TEXT UNDER STUDY
In their twenty-second and twenty-third affirmative defenses the Defendants allege that Brewer's claims are barred by the statute of repose and statute of limitations, respectively. As to each defense, Brewer asserts that Defendants cannot prove that Brewer's claims are barred by either the statute of repose or the statute of limitations. Florida courts have recognized that both the statutes of repose and the statute of limitations are affirmative defenses. See Doe v. Hillsborough County Hosp. Auth., 816 So. 2d 262, 264 (Fla. 2nd DCA 2002). Thus, unlike its analysis in the previous section, the Court need not determine whether the twenty-second and twenty — third affirmative defenses are indeed affirmative defenses. Rather, the Court is tasked with determining whether the affirmative defenses constitute an insufficient defense.

In Reyher, the court found that "an affirmative defense will be held insufficient as a matter of law only if it appears that the defendant cannot succeed under any set of facts which it could prove." Reyher, 881 F. Supp. at 576. Thus, the question is: can Defendants prove any set of facts that would sustain its twenty-second and twenty-third affirmative defenses? As to each, the answer is in the affirmative. For instance — respecting the statute of limitations defense — if Defendants can prove that the accident occurred two years before Brewer brought the case, then the Court must dismiss Brewer's claims. While the Court recognizes that the dates alleged in Brewer's complaint indicate that the action was brought within the statute of limitations (Doc. #32 at 5), the Court will not deprive the Defendants — in the form of striking their defense — of the opportunity to prove that the action was not brought within the statute of limitations. Similarly, the Court will not deprive the Defendants of the opportunity to prove that the statute of repose bars Brewer's claims. Under both defenses, facts may exist that would sustain the twenty-second and twenty-third affirmative defenses. Accordingly, as to the twenty-second and twenty-third affirmative defenses, Brewer's motion is denied.

WHAT YOU ARE ASKED TO DO
Answer these questions from the court ruling on the twenty-second and twenty-third affirmative defenses.
1. Which two statutes do the Defendants say bar Brewer's claims?
2. In Reyher, when did the court find that an affirmative defense will be held insufficient as a matter of law?
3. What is the outcome of Brewer's motion as to these two defenses?

SUPPLIED INFORMATION
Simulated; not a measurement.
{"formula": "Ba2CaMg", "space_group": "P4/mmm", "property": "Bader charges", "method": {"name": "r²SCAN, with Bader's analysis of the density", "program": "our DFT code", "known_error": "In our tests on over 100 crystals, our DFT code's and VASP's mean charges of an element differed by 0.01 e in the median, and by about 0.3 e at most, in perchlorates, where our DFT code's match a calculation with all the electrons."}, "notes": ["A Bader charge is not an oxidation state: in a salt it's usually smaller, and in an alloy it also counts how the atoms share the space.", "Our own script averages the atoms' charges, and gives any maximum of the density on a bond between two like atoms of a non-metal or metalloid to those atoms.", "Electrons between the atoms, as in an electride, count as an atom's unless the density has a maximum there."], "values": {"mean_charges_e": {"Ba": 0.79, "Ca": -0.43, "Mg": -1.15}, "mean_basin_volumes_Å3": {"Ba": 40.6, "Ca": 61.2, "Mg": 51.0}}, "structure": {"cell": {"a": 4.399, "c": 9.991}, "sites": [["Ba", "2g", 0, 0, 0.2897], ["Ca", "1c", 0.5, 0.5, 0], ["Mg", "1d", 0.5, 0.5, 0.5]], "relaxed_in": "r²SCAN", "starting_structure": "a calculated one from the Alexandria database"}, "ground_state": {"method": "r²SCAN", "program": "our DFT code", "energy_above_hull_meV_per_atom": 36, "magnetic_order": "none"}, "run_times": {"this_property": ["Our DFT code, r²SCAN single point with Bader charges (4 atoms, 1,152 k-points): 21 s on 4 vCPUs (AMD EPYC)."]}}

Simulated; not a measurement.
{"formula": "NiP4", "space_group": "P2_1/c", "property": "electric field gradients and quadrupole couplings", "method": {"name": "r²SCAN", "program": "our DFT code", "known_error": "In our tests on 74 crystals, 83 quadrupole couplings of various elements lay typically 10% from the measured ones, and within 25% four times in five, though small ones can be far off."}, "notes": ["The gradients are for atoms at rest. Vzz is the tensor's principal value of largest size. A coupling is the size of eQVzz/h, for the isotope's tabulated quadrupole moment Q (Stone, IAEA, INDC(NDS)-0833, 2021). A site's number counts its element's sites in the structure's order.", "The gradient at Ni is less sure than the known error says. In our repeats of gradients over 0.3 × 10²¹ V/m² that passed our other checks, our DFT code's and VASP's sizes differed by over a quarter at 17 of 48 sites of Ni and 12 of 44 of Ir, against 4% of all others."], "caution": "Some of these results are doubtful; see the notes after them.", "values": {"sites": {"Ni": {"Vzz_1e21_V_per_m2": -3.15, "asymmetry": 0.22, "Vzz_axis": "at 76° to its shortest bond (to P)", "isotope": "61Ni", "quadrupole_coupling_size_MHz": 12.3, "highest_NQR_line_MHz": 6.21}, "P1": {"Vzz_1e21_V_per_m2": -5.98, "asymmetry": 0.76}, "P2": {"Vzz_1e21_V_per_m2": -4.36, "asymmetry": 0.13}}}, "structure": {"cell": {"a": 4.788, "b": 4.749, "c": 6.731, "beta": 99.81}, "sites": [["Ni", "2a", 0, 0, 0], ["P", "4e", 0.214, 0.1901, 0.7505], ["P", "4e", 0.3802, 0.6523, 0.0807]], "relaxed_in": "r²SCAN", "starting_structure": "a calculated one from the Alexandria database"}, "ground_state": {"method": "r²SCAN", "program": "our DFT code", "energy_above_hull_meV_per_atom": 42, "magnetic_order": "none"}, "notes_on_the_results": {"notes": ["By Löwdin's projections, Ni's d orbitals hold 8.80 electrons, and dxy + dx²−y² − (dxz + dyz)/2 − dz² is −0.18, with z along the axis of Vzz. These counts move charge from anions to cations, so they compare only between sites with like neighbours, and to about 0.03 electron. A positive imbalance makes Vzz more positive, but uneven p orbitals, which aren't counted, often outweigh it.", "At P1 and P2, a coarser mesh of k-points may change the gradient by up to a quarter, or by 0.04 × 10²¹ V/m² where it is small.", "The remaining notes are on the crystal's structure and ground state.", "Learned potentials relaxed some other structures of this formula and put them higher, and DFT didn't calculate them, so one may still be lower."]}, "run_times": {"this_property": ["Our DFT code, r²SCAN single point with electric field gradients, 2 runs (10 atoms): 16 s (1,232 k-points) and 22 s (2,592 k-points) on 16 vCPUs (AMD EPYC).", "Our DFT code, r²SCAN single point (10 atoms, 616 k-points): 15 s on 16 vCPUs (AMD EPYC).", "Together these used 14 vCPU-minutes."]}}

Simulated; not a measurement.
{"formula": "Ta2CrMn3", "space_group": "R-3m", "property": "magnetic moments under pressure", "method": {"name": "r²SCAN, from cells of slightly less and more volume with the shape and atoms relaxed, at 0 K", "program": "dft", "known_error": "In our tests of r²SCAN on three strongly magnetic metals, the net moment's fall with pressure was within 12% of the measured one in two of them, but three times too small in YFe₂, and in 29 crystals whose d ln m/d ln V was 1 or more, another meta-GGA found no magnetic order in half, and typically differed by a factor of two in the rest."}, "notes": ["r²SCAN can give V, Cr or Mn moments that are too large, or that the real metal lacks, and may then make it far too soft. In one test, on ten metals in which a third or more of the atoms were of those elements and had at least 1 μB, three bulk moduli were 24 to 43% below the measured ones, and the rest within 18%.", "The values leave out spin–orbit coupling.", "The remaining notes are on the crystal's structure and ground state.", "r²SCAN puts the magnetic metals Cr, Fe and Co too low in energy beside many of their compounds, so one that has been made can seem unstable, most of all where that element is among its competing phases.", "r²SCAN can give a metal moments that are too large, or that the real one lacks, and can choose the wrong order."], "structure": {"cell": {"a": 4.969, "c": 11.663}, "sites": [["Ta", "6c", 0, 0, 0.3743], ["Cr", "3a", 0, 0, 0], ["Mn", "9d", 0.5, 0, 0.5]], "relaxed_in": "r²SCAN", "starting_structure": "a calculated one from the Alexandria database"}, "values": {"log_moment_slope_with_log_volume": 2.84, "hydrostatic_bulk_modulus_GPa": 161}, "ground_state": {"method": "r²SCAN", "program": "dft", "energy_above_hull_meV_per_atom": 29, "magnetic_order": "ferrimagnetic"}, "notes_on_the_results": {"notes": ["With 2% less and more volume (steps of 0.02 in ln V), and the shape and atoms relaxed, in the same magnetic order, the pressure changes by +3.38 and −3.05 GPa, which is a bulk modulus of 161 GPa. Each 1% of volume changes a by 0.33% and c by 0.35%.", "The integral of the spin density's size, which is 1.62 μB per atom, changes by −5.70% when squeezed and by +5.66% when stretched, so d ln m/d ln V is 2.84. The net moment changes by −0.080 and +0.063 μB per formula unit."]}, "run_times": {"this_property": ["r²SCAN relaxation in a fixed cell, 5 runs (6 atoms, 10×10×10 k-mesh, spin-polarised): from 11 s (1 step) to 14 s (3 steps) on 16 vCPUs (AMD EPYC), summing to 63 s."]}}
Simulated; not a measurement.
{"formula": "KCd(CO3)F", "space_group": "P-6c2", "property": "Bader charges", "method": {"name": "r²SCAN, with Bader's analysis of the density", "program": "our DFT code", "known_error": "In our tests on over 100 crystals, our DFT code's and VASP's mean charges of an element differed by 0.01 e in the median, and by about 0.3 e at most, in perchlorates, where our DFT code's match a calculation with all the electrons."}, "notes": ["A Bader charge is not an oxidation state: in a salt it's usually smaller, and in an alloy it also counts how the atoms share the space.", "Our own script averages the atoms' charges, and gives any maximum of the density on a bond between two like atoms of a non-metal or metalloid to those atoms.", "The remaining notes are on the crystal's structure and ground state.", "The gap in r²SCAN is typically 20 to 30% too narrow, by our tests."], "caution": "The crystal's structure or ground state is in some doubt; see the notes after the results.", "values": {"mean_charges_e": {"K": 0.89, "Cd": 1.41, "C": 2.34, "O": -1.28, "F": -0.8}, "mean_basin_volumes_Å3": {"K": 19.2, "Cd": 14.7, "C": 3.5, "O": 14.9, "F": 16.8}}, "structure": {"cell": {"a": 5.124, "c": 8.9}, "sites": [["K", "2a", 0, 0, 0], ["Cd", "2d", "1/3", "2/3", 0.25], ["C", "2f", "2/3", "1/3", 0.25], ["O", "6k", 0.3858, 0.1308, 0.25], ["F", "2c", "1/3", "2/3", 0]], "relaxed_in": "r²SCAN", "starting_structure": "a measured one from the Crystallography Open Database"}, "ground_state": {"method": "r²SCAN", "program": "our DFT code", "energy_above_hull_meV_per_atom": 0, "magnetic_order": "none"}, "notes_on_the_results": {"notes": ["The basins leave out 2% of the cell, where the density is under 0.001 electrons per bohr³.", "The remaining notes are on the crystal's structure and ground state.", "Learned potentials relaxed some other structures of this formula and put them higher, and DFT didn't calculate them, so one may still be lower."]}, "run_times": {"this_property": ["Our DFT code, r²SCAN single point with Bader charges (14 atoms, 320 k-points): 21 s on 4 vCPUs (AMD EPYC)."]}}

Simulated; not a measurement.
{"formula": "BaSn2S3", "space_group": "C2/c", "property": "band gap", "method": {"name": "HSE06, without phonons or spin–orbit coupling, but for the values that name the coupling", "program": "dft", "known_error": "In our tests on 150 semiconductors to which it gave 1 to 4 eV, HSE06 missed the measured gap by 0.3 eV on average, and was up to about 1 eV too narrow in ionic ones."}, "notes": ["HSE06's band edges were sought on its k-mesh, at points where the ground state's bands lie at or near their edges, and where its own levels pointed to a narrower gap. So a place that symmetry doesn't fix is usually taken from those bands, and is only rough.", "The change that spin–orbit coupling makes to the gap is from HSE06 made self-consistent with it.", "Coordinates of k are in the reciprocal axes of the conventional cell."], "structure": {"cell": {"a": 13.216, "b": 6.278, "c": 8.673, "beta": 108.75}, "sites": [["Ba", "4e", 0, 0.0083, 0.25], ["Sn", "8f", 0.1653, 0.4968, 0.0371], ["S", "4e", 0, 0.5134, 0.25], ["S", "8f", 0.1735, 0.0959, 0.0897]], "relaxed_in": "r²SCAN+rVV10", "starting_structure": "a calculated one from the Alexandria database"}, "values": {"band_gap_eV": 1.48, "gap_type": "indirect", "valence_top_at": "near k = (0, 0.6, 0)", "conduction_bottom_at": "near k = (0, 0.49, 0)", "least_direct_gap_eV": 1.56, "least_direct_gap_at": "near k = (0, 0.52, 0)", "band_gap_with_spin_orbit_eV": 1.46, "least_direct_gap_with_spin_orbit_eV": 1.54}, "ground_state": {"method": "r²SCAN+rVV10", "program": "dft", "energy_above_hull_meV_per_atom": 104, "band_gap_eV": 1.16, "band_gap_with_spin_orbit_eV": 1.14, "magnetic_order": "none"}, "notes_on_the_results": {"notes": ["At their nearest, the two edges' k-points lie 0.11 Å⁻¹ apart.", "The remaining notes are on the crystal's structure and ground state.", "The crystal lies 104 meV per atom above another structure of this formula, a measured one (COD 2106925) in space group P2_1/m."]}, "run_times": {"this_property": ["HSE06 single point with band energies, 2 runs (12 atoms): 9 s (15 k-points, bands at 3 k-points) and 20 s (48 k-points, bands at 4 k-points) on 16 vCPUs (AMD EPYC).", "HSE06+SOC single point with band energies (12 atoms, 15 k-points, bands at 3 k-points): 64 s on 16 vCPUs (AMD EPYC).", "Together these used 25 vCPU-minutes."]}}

---

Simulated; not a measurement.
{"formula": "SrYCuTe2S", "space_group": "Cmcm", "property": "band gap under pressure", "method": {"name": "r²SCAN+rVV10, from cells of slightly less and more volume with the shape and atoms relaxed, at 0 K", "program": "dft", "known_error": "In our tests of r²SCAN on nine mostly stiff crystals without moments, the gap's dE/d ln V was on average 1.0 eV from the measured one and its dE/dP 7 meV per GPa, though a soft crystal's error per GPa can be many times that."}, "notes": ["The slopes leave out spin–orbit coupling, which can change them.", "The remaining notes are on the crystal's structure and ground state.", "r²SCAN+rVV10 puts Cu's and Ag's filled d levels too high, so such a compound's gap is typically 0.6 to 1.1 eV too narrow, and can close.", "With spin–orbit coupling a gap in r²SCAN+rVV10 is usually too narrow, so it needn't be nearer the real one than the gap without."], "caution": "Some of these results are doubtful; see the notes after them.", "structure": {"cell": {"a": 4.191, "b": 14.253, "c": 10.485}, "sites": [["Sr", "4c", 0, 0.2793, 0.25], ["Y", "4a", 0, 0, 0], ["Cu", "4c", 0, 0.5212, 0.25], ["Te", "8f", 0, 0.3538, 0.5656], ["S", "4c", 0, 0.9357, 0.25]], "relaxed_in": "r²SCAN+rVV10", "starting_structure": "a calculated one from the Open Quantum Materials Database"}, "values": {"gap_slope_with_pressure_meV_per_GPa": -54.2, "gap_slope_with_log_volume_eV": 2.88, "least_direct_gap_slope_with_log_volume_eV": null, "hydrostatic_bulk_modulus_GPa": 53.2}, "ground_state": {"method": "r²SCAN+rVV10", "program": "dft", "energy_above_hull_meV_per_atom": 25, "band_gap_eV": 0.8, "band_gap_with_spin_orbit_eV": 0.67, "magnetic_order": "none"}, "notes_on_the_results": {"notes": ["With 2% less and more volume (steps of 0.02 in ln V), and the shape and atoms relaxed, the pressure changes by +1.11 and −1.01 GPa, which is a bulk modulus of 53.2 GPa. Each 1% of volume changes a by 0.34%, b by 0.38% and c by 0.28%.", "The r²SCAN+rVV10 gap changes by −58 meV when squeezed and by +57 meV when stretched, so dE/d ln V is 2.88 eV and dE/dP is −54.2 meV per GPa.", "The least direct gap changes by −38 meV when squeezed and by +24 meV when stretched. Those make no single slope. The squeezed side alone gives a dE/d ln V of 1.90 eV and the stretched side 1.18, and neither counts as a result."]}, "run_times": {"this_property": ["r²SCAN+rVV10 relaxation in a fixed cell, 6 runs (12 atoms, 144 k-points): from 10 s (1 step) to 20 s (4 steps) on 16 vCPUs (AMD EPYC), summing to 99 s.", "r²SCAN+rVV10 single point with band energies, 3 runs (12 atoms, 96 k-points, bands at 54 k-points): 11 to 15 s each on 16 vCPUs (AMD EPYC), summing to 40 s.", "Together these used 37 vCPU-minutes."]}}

* * *

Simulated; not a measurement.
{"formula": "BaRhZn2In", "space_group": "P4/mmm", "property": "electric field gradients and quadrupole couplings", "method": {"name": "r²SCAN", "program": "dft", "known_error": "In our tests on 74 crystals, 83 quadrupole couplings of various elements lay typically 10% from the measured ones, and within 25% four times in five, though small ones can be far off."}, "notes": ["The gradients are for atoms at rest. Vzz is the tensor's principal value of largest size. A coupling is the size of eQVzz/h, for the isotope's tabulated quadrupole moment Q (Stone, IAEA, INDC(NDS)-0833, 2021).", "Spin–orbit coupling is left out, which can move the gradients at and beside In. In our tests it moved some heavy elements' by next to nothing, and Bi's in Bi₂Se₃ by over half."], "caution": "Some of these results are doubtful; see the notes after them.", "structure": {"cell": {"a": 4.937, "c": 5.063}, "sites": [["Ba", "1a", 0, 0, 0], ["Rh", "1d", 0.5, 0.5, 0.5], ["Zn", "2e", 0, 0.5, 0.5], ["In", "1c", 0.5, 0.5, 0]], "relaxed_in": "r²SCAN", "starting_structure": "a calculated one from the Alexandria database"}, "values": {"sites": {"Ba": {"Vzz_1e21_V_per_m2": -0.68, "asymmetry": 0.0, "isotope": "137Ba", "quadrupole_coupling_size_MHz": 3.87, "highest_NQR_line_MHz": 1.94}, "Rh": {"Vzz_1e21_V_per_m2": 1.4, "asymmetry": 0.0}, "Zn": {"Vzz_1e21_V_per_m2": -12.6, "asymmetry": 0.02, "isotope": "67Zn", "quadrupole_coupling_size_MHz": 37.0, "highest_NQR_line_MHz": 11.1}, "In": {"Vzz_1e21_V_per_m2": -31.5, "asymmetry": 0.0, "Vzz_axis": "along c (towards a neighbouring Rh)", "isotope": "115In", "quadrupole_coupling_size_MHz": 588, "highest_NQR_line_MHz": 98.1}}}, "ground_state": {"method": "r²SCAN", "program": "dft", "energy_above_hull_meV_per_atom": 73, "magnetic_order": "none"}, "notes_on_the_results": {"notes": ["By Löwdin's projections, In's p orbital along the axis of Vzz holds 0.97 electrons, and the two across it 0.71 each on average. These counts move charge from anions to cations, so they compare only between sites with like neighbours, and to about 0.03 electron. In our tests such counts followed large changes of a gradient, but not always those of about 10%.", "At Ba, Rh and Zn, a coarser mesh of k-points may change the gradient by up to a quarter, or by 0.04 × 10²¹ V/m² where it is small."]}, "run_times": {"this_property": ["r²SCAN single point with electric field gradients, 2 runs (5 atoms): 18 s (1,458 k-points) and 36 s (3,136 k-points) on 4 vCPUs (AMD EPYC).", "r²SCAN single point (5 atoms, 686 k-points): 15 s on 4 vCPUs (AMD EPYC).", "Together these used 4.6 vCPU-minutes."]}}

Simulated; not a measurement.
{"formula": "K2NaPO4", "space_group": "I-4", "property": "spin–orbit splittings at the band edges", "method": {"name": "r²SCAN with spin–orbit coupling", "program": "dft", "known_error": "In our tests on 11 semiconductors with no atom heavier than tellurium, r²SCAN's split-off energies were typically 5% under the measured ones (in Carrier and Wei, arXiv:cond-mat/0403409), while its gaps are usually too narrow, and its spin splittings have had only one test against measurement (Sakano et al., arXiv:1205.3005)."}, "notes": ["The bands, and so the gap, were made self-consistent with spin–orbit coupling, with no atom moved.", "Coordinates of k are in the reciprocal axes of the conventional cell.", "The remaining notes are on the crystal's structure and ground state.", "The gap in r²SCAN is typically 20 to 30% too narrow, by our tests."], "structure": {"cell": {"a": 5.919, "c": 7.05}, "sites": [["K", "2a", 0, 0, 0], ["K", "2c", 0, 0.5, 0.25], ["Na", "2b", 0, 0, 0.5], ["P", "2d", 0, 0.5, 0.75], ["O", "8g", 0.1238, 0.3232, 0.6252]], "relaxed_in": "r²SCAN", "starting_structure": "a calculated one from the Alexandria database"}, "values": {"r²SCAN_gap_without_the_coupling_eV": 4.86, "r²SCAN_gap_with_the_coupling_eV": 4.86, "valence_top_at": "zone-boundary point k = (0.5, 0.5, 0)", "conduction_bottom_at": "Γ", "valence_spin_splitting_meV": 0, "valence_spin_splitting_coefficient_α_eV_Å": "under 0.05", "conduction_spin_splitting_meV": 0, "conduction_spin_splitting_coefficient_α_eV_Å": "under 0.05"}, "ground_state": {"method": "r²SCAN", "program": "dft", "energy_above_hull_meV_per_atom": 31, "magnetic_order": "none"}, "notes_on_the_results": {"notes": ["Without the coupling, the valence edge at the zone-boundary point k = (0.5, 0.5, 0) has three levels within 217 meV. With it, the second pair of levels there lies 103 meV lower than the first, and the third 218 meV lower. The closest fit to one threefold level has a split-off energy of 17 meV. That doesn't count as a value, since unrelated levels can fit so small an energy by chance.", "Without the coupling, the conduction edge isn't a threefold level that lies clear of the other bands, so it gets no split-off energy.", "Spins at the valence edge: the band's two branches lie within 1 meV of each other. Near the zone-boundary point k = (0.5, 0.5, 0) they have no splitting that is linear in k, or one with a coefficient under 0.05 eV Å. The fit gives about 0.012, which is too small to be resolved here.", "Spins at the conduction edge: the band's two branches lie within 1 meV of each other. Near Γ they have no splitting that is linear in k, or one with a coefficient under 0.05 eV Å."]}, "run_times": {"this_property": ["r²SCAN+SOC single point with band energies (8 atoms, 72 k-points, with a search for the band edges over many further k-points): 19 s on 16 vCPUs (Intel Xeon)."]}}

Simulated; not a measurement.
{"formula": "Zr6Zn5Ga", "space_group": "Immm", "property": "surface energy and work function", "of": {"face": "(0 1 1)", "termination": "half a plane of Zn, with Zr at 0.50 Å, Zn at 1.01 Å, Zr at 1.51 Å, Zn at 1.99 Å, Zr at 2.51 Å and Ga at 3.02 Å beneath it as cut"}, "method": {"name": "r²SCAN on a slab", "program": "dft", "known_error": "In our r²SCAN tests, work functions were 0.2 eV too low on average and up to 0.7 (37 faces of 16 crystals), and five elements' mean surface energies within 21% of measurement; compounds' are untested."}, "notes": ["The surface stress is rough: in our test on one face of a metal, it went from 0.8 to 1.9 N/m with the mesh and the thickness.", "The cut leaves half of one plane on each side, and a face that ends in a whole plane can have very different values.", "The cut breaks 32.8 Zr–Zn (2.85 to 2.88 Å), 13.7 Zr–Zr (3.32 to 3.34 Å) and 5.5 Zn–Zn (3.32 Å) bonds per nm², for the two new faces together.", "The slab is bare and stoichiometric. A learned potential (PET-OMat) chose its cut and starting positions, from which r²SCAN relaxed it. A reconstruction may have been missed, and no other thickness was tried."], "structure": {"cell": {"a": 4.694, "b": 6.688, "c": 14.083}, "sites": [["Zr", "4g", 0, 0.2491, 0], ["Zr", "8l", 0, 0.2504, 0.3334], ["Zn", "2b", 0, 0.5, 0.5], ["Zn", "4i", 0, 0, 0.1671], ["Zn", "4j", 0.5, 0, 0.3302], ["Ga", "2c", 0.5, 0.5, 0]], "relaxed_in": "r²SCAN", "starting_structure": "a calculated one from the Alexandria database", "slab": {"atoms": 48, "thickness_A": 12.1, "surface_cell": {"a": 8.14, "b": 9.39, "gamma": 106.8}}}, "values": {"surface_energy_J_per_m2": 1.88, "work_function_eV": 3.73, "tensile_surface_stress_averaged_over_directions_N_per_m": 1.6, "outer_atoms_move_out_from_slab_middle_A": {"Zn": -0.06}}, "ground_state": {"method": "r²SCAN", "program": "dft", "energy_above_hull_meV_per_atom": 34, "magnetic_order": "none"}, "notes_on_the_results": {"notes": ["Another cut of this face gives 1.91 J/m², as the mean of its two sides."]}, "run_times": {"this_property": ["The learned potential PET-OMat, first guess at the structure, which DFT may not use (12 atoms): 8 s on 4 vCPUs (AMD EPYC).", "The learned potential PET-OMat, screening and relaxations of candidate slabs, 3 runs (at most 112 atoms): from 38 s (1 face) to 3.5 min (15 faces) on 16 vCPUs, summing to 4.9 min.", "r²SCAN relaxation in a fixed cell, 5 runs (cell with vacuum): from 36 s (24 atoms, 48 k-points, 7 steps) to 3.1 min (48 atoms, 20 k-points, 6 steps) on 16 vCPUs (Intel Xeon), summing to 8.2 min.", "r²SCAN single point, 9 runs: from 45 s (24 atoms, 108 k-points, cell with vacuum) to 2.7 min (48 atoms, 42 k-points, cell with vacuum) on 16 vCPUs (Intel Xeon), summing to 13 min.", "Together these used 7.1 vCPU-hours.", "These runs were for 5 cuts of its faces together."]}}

EXERCISE SOLUTION
1. The Defendants say that the statute of repose and the statute of limitations bar Brewer's claims.
2. The court found that it will be held insufficient "only if it appears that the defendant cannot succeed under any set of facts which it could prove."
3. Brewer's motion is denied as to both defenses.